During the term of the facility, we are required to pay a quarterly facility fee, which ranges from 0.10% to
0.25% of the average daily unused principal balance on the line of credit. Interest on advances on this credit facility
is determined at the greater of:
• the lead lender’s prime rate,
• the average rate on the federal funds rate in effect for the day plus one-half of one percent, or
• the Eurodollar rate of interest plus a margin, as defined.
The credit agreement requires that Cabelas comply with certain financial and other customary covenants, including:
• a fixed charge coverage ratio (as defined) of no less than 1.50 to 1.00 as of the last day of any quarter;
• a cash flow leverage ratio (as defined) of no more than 3.00 to 1.00 as of the last day of any quarter; and
• a minimum tangible net worth standard (as defined).

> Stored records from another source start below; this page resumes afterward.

Y<sub>2</sub>Ni<sub>4</sub>CuAs<sub>3</sub> (No. 115)
functional: r2SCAN
n(Y 4d) per atom summed over filled states: 2.2
occupied Y 4d band center relative to the Fermi level: -3.00 eV
n(Ni 3d) per atom summed over filled states: 8.9
occupied Ni 3d band center relative to the Fermi level: -2.09 eV
n(Cu 3d) per atom summed over filled states: 9.7
occupied Cu 3d band center relative to the Fermi level: -3.15 eV

V<sub>4</sub>W<sub>3</sub>Fe (No. 123)
functional: r2SCAN
n(V 3d) per atom summed over filled states: 3.9
occupied V 3d band center relative to the Fermi level: -1.83 eV
n(W 5d) per atom summed over filled states: 5.1
occupied W 5d band center relative to the Fermi level: -2.32 eV
n(Fe 3d) per atom summed over filled states: 6.7
occupied Fe 3d band center relative to the Fermi level: -2.75 eV

Cd<sub>4</sub>MnTe<sub>5</sub> (No. 82)
functional: r2SCAN+rVV10
n(Te 5p) per atom summed over filled states: 5.1
Te 5p-band center vs. VBM (occupied states): -2.03 eV

CsLi<sub>2</sub>BS<sub>3</sub> (No. 62)
functional: r2SCAN
n(Cs 5p) per atom summed over filled states: 6.0
Cs 5p-band center vs. VBM (occupied states): -7.85 eV
n(B 2p) per atom summed over filled states: 2.3
n(S 3p) per atom summed over filled states: 4.9
S 3p-band center vs. VBM (occupied states): -1.69 eV

SrDy<sub>2</sub>CuO<sub>5</sub> (No. 62)
functional: r2SCAN+U
n(Dy 5d) per atom summed over filled states: 1.3
Dy 5d-band center vs. VBM (occupied states): -2.82 eV
n(Cu 3d) per atom summed over filled states: 9.2
Cu 3d-band center vs. VBM (occupied states): -3.55 eV
n(O 2p) per atom summed over filled states: 5.0
O 2p-band center vs. VBM (occupied states): -2.07 eV

Ti<sub>2</sub>I<sub>2</sub>BrCl (No. 31)
functional: r2SCAN+U+rVV10
n(Ti 3d) per atom summed over filled states: 2.7
Ti 3d-band center vs. VBM (occupied states): -1.11 eV
n(I 5p) per atom summed over filled states: 5.4
I 5p-band center vs. VBM (occupied states): -2.92 eV
n(Br 4p) per atom summed over filled states: 5.5
Br 4p-band center vs. VBM (occupied states): -3.79 eV

LaCo<sub>2</sub>C<sub>2</sub> (No. 139)
functional: r2SCAN
n(La 5d) per atom summed over filled states: 2.0
n(La 4f) per atom summed over filled states: 0.2
occupied La 4f band center relative to the Fermi level: -2.10 eV
n(Co 3d) per atom summed over filled states: 7.7
occupied Co 3d band center relative to the Fermi level: -2.98 eV
n(C 2p) per atom summed over filled states: 3.3

MnNi<sub>6</sub>Al<sub>5</sub> (No. 65)
functional: r2SCAN
n(Mn 3d) per atom summed over filled states: 5.6
occupied Mn 3d band center relative to the Fermi level: -3.09 eV
n(Ni 3d) per atom summed over filled states: 8.9
occupied Ni 3d band center relative to the Fermi level: -2.40 eV
n(Al 3p) per atom summed over filled states: 2.5
occupied Al 3p band center relative to the Fermi level: -4.44 eV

The credit agreement includes a dividend provision limiting the amount that Cabelas could pay to stockholders,
which at January 2, 2010, was not in excess of $84,770. The agreement also has a provision permitting acceleration
by the lenders in the event there is a change in control, as defined. In addition, the credit agreement contains cross
default provisions to other outstanding debt. In the event that we fail to comply with these covenants, a default is
triggered. In the event of default, all outstanding letters of credit and all principal and outstanding interest would
immediately become due and payable. We were in compliance with all financial debt covenants at January 2, 2010.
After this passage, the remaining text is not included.